Pyongyang’s production facilities look like they operate around the clock. “The biggest weakness of chemical weapons is that their effectiveness expires soon and new supplies need to be made constantly, so North Korea maintaining a stockpile of up to 5,000 tons indicates a very strong production capability,” notes Kim Dae Young of the Korea Defense and Security Forum in South Korea. Analysts think the North can produce 4,500 tons of chemical agents a year but is able to surge to 12,000 tons a year.
The North maintains a minimum of eight locations manufacturing about 25 varieties of deadly compounds including sarin, mustard, tabun, and hydrogen cyanide in addition to nerve agents like VX.
The stockpile, Collins says, “is enough to kill every South Korean several times over.” Analysts Victor Cha and David Kang believe the Korean People’s Army can fire 500,000 artillery rounds on Seoul in the first hour of the next war. Many of those shells would contain chemical agents.
The opening hours, therefore, would devastate the South Korean capital, only 35 miles from the Demilitarized Zone separating the two Koreas. At a minimum, there would be tens of thousands of casualties in that city during the first day. The conflict would be, as Clinton-era official Kurt Campbell told ABC News, “a horrific symphony of death.”
We got a glimpse of such a symphony in Syria. President Bashar al-Assad used chemical weapons on his own people beginning, it appears, in late 2012, and he could not have done so without the Kim regime’s extensive technical assistance, which began in the mid-1990s. There were several reported interceptions of various North Korean shipments of chemical weapons gear en route to Syria.

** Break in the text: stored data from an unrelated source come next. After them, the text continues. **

DFT results

When an In atom (bonded to 5 O; to 6 O without the defect; 2.12 Å from the defect) at an O vacancy (charge +2; the missing O was bonded to 1 In, 1 Ga and 1 Zn; nearest metals Zn at 1.7 Å, In at 2.1 Å, Ga at 2.9 Å, Zn at 3.2 Å and Zn at 3.5 Å) in amorphous InGaZnO$_4$ generated with a cooling rate of 270 K/ps is calculated with LAK on r²SCAN geometries (remark: such values missed their lab check, which had only other elements; a learned potential made the glass; includes a lasting rearrangement of the glass), the quadrupole coupling C_Q of ¹¹⁵In is 166 MHz.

Calculated properties

compound, symmetry, case, method, result
AgInGeSe4, I-4, -, r2SCAN with spin–orbit coupling, Seebeck coefficient S of the undoped material at 900 K -629 μV/K
Ba₂HfSnO₆, Fm3̄m, absolute temperature 600 K, DFT-r2SCAN, lattice thermal conductivity κ_L 4.4 W/(m·K); isotopically pure lattice thermal conductivity 4.4 W/(m·K); polycrystalline lattice thermal conductivity (100 nm grain size) 3.5 W/(m·K); lattice component of thermal diffusivity 1.6 mm²/s; constant-volume volumetric heat capacity ρc_v 2.74 MJ/(m³ K); specific-heat-weighted anharmonic phonon linewidth in percent of frequency 3.8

First-principles data

HSE06 hybrid DFT predicts that Cl on O's site in amorphous InGaZnO4 (cooled at 3 K/ps) (at an O site originally bonded to Ga at 1.89 Å, Ga at 1.89 Å, Ga at 1.92 Å) (remark: a learned potential made the glass; not checked against measurements; one site in one model; includes a lasting rearrangement of the glass) has a transition level (+1/−1) below Ec of -0.79 eV.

Calculated properties

clean Cu(111), ordered monolayer of the thiol C6H6S (R-SH → RS* + ½ H2, R = phenyl), molecular coverage 3.64 nm⁻², 1 per periodic cell by rev-vdW-DF2 (remark: without the metal adatoms that real thiolates bind) -> average number of molecule–surface bonds 3 per molecule, average adsorbate–substrate bond length d(S–Cu) 2.43 Å
clean Mo(110), ordered monolayer of the thiol C6H6S (R-SH → RS* + ½ H2, R = phenyl), molecular coverage 4.09 nm⁻², 2 per periodic cell by rev-vdW-DF2 -> average number of molecule–surface bonds 3 per molecule, average adsorbate–substrate bond length d(S–Mo) 2.44 Å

Bruce Bechtol of Angelo State University wrote in 2013 that North Korea had designed and built in Syria at least two chemical weapons facilities. Moreover, he pointed out that the North helped build chemical warheads, specifically supplying components and providing expertise.
North Korean officers were spotted at a number of Syrian locations, including chemical weapons facilities. Three North Koreans reportedly were killed in 2007 at a Syrian military base in Aleppo during the loading of mustard gas on a Scud missile. A major in the Syrian army, who had defected after serving in a chemical weapons branch, said the North’s military personnel were providing training in their use.
Apparently there was also “after-sales service.” North Koreans served on the front lines of the civil war, reportedly helping the Syrians use chemical weapons on the battlefield, most notably in 2013 around the embattled city of Aleppo, near the site of a chemical weapons attack.
As Bechtol, author of North Korea and Regional Security in the Kim Jong Un Era, points out, Pyongyang was the Assad regime’s primary supplier of chemical weapons and their delivery systems.
The North apparently lost a customer when Syria acceded to the Chemical Weapons Convention in October 2013 and the U.S. and Russia brokered a deal to destroy Assad’s chemical munitions, but Pyongyang has been merchandising deadly chemicals elsewhere. Leading analyst Joseph Bermudez, among others, believes North Korea has sold Iran these weapons.
We care about Pyongyang’s chemical weapons not only because of murders in Malaysia, China, and Russia and wholesale slaughter in Syria, but also because, as Bermudez notes, the North has “the ability to employ these weapons worldwide using unconventional methods of delivery.”
In this regard, Lee Yun Keol of the North Korea Strategic Information Service Center in Seoul believes Kim’s technicians are probably thinking of putting chemical compounds on the tips of long-range missiles. The North already is believed to have three missiles with sufficient range to hit the lower 48 states.